I also loved the cloister outside, a space of green surrounded by a covered walkway.
Best Sandwich in Verona
Near the Casa di Giulietta you'll find what I am sure is the best panino in Verona at La Prosciutteria.
The sandwiches are served on what's called schiacciate, which means crushed (it's also the word they use for what they do to olives when making olive oil), and it tastes like focaccia. I opted for, what else, prosciutto with burrata and Fra had mortadella. Both were fantastic!
Sunset Aperitivo
On our last night, I planned a surprise for Fra: we took the funicular up to Castel San Pietro, which had a beautiful lookout point and a bar. I almost botched the surprise because initially I hadn't noticed that we were still in winter hours and the funicular would close at 5! We rushed there and made it on the last ride up, then we walked down, later which only took 10 minutes.

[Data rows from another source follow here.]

Working with Cu10I7O16Se4Sr2? Remember its ML-estimated volume per atom is 18.71 Å³.
Panel (b): Br6Mo3Se7Te, room-temperature ML-estimated atomic volume 28.5 Å³.
yeah Ge5Rh7Zr4 has an ML-estimated mean atomic volume of 15.91 Å³
BiRu — ML-estimated atomic volume: 22.1 Å³ per atom
Actually the ML-estimated volume per atom of O9Sn3SrZr is 11.79 Å³.
"Ga0.9Fe0.1N (F-43m)","ML-estimated atomic volume","10.8 Å³"
Recall: the ML-estimated atomic volume of CsDyO2 is 18.36 Å³/atom.
We take the ML-estimated volume per atom of Fe2Ag18C10F4O15 to be 14.93 Å³.
Exercise 4. Use the fact that the ML-estimated volume per atom of B2F3O6Sc3 is 11.1 Å³/atom.
Room-temperature ML-estimated volume per atom of ClRhS: 18.78 Å³
We study Na2SrMgI2O8, whose ML-estimated average volume per atom is 15.8 Å³.
The ML-estimated volume per atom of As2Tb has a value of 22.0 Å³.
Recall that the ML-estimated volume per atom of GeSe0.99S0.01 is 23.0 Å³.
The ML-estimated atomic volume of F9K3V2 is 14.76 Å³.
-- ML-estimated average atomic volume of H16PdC4S4N8Br2 is 12.05 Å³
Cmcm RbEr2Cu3Co5 features an ML-estimated average atomic volume of 16.7 Å^3.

Estimates from a network trained on simulations for materials that may not exist (not simulated directly):

With ML-r2SCAN+rVV10, we obtain for amorphous titanium strontium oxide (Sr/(Ti+Sr) = 0.49) (remark: a learned potential made the glass) a formation energy of -3.37 eV/atom.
Within ML-r²SCAN+rVV10, a-Ta0.48Hf0.19Ti0.18Zr0.15O2.24 (remark: a learned potential made the glass) is found to have a ΔEf of -3.29 eV per atom.
ZnSbO3 (R3, No. 146) was studied in ML-r²SCAN (remark: without LO-TO splitting), where its top zone-centre optical mode equals 662 cm-1.
HgLi2SiSe4 (Pmn21, No. 31) was studied in ML-r²SCAN, where its electronic part of the relative permittivity (εel) equals 5.73.
The (010) surface plane of Pt6Fe5W (Cmmm, No. 65) was studied in ML-r²SCAN, where its surface energy equals 2.30 J/m².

Neural-network predictions for materials that may not exist (not calculations):

ML-HSE06 run on Ba2NdCu2NbO8(100) slab (I4/mcm, No. 140), from the bulk band edges (remark: 4f levels left out) finished: electron affinity = 3.93 eV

AuRu2Y3 (No. 123)
functional: ML-r²SCAN
ω_p: 4.68 eV

PbY6P2Se3 (No. 12)
functional: ML-r²SCAN+rVV10
ω_p: 3.44 eV

Zr3C2Cl2 (No. 194)
functional: ML-r²SCAN
ω_p: 2.50 eV

Au3Pt2La3 (No. 63)
functional: ML-r²SCAN
ω_p: 2.75 eV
Values estimated by a neural network for known or invented materials

Ge (Cmce), Ru at infinite dilution
functional: ML-r2SCAN+rVV10
heat of solution ΔH_sol from the pure element: 0.8 eV

Pt, In at infinite dilution
functional: ML-r²SCAN
heat of solution ΔH_sol from the pure element: -1.7 eV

Compound; Space group; Functional; Mean electron mass [electron masses]
K2InCl3F2; P212121; ML-r2SCAN; 0.66
Hf3P2S3; R-3m; ML-r2SCAN; 0.41
LiFeTi2O6; R3; ML-r2SCAN+U; 17.4
(NH4)2In2Gd2As4O16(OH)2; P-1; ML-r2SCAN; 0.47
Li3BiS3; R-3; ML-r2SCAN; 0.78
V2IBr3; C2/m; ML-r2SCAN+U+rVV10; 3.0
Al3BiAu2Se5; Pc; ML-r2SCAN+rVV10; 0.39
In3YSe6; P-1; ML-HSE06 with spin-orbit coupling where it matters, over all directions; 0.235
LiTaRuSi; F-43m; ML-r2SCAN; 0.36
Zn5Re3O15(IO3); P63cm; ML-r2SCAN; 11.4
TlZrF5; Immm; ML-r2SCAN; 1.14
Sr2Ca7F18; P-1; ML-r2SCAN; 0.62
Mg2SnSe4; Pnma; ML-r2SCAN+rVV10; 0.49
CoMnCrO4; P4122; ML-r2SCAN+U; 1.80
BeFeTe2; P-4m2; ML-r2SCAN+rVV10; 2.70
ZnCu3F8; C222; ML-r2SCAN+U; 16.6
KFeP2S7; P21/c; ML-r2SCAN+U; 19.5
Rb2FNp3O12; R-3m; ML-r2SCAN; 14.2
SrO2; Pnma; ML-r2SCAN; 0.82
Cu2CoScO5; C2/m; ML-r2SCAN+U; 2.9
MgCd3TeS3; P3m1; ML-r2SCAN+rVV10; 0.177
Ag3AuSCl3F; P1; ML-r2SCAN; 0.99
BaRu2O6; P42/mnm; ML-r2SCAN; 1.91
NaGaO2; C2/c; ML-r2SCAN+rVV10; 0.37
Pb4Se3I2; C2/m; ML-r2SCAN+rVV10; 0.29
InAu3F12; R-3c; ML-r2SCAN; 3.7
CrTaO4; Pmc21; ML-r2SCAN+U; 1.37
KSr2Hg2Bi2P; C2; ML-r2SCAN; 0.151
NaRu(PO4)2; R-3; ML-r2SCAN; 4.2
Ag2PaTe2Se; Pnma; ML-r2SCAN; 5.3
C5H9N2O8Yb; C2221; ML-r2SCAN+U; 48
Cu2MgSiSe4; P63/mmc; ML-r2SCAN+rVV10; 0.220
Machine-learning estimates for materials that may not exist (not simulated directly):

Ca4ZnNiGe6Rh8 (Pm, monoclinic) / ML-DFT (r2SCAN) / formation energy -0.7 eV per atom
Na2CuO4(100) slab (Fd-3m, cubic) / ML-DFT (r2SCAN) / adsorption energy of N by r2SCAN 1.6 eV
melt-quenched amorphous Te0.59Mg0.41Ox / ML-DFT (r2SCAN) (remark: a learned potential made the glass) / formation energy -1.9 eV/atom
Cd6PdO8 (Fm-3m, cubic) / ML-DFT (r2SCAN) / hole mass 1.3 m_e
I4/mcm Ta2B(101) on Pnma SrSnO3(010) / ML-r2SCAN+rVV10 with HSE06 band edges (remark: this method failed a lab check) / electron barrier 0.1 eV
AcSiH6(0001) slab (R-3m, rhombohedral) / ML-DFT (r2SCAN) / ionization potential 4.6 eV
KNa2Tc3Ag6Br24 (R-3m) / ML-r2SCAN+rVV10 / formation energy -0.7 eV per atom
chalcopyrite MgSnSb2, substitutional silver on the tin site / ML-hybrid DFT (HSE06) (remark: further charges may be stable) / transition level above valence band (0/-1) 0.2 eV
La4RhPt3 (Pmm2, orthorhombic) / ML-DFT (r2SCAN) / estimated band gap 0.0 eV
Pm-3m LaAlO3(100) on I-4 ZnAl2Se4(100) / ML-r2SCAN+rVV10 with HSE06 band edges / valence offset (film less substrate) 0.9 eV
monoclinic BiScO3(010) contacted by hexagonal CrSb(10-10) / ML-r2SCAN+rVV10 with HSE06 band edges (remark: this method failed a lab check) / electron barrier 0.7 eV
Zr2Hf3Zn4(100) slab (P2_1/c, monoclinic) / ML-RPBE / adsorption energy of O by RPBE -2.7 eV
According to ML-DFT-HSE06, a (120) slab of Na₂Li₄Sc₂PF₁₅ in Cm (from the bulk band edges) has an ionization potential (IP) of 7.5 eV. According to ML-DFT-r2SCAN, a (111) slab of NaLi₁₅O₈ in F4̄3m (from the bulk band edges) has an ionization potential (IP) of 3.8 eV.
{"compound": "1L-GaTe in contact with ZrSiTe", "method": "ML-r2SCAN+rVV10", "unrelaxed work of separation W_sep [J/m²]": 0.24}
{"compound": "orthorhombic Hf2ZrPbO2", "space_group": "Pmma, orthorhombic", "method": "ML-r2SCAN+rVV10", "compression modulus [GPa]": 133}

Learned estimates of DFT results for possibly hypothetical materials (not first-principles results).

crystal; theory; remark; interfacial work of separation [J m⁻²]
ErMg(110) deposited on gadolinium orthogallate (001); ML-r2SCAN+rVV10; this method failed a lab check; 2.96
{"formula": "francium potassium magnesium hydride FrKMgH₄", "sg": "Cmcm", "xc": "ML-r2SCAN meta-GGA", "estimated smallest valence-to-conduction band separation at the same k-point [eV]": 3.51}
{"formula": "Ce-Ag-Bi compound CeAg₃Bi₈", "sg": "R-3m", "xc": "ML-r2SCAN+rVV10", "minimum plasma frequency [eV]": 3.32}
{"formula": "Ta-Mg-Nb compound TaMg₄Nb₂", "sg": "Cmmm", "xc": "ML-r2SCAN meta-GGA", "remark": "probably metallic, and in good metals electrons carry most of the heat", "minimum phonon thermal conductivity [W/m·K]": 0.796}
{"formula": "Na-Pd compound NaPd₅", "sg": "P6/mmm", "xc": "ML-r2SCAN meta-GGA", "ρλ along the worst axis [×10⁻¹⁶ Ω m²]": 12.3}
{"formula": "CsZn₃I₄NCl₆", "sg": "P-1", "xc": "ML-r2SCAN+rVV10", "estimated smallest valence-to-conduction band separation at the same k-point [eV]": 1.81}
{"formula": "AgInI2", "sg": "I-43m", "xc": "ML-r2SCAN+rVV10", "volume [Å3/atom]": 35.4}
{"formula": "orthorhombic platinum silicide (101)/B2 HoHg(111) junction", "xc": "ML-r2SCAN+rVV10", "contact potential difference [eV]": 1.90}
{"formula": "B1 lithium fluoride (100)/orthorhombic lanthanum rhodate (001) junction", "xc": "ML-r2SCAN+rVV10", "interface dipole [eV]": -0.61}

There's a bar at the top, so we had (very watered-down) Aperol Spritzes while we waited for the sun to set.
It was a bit overcast, so the sunset wasn't spectacular, but the views of Verona still were amazing.
[TIP: Don't be like everyone else waiting for the sunset at the lookout point. Go down the path that leads down the hill a bit, and you'll have plenty of space and a spectacular view.]
All in all, Verona is a fantastic city to visit. It's clean, has great food, and is easy to get to. We actually have a direct flight from Lamezia Terme in Calabria, so it only took 1.5 hours to arrive.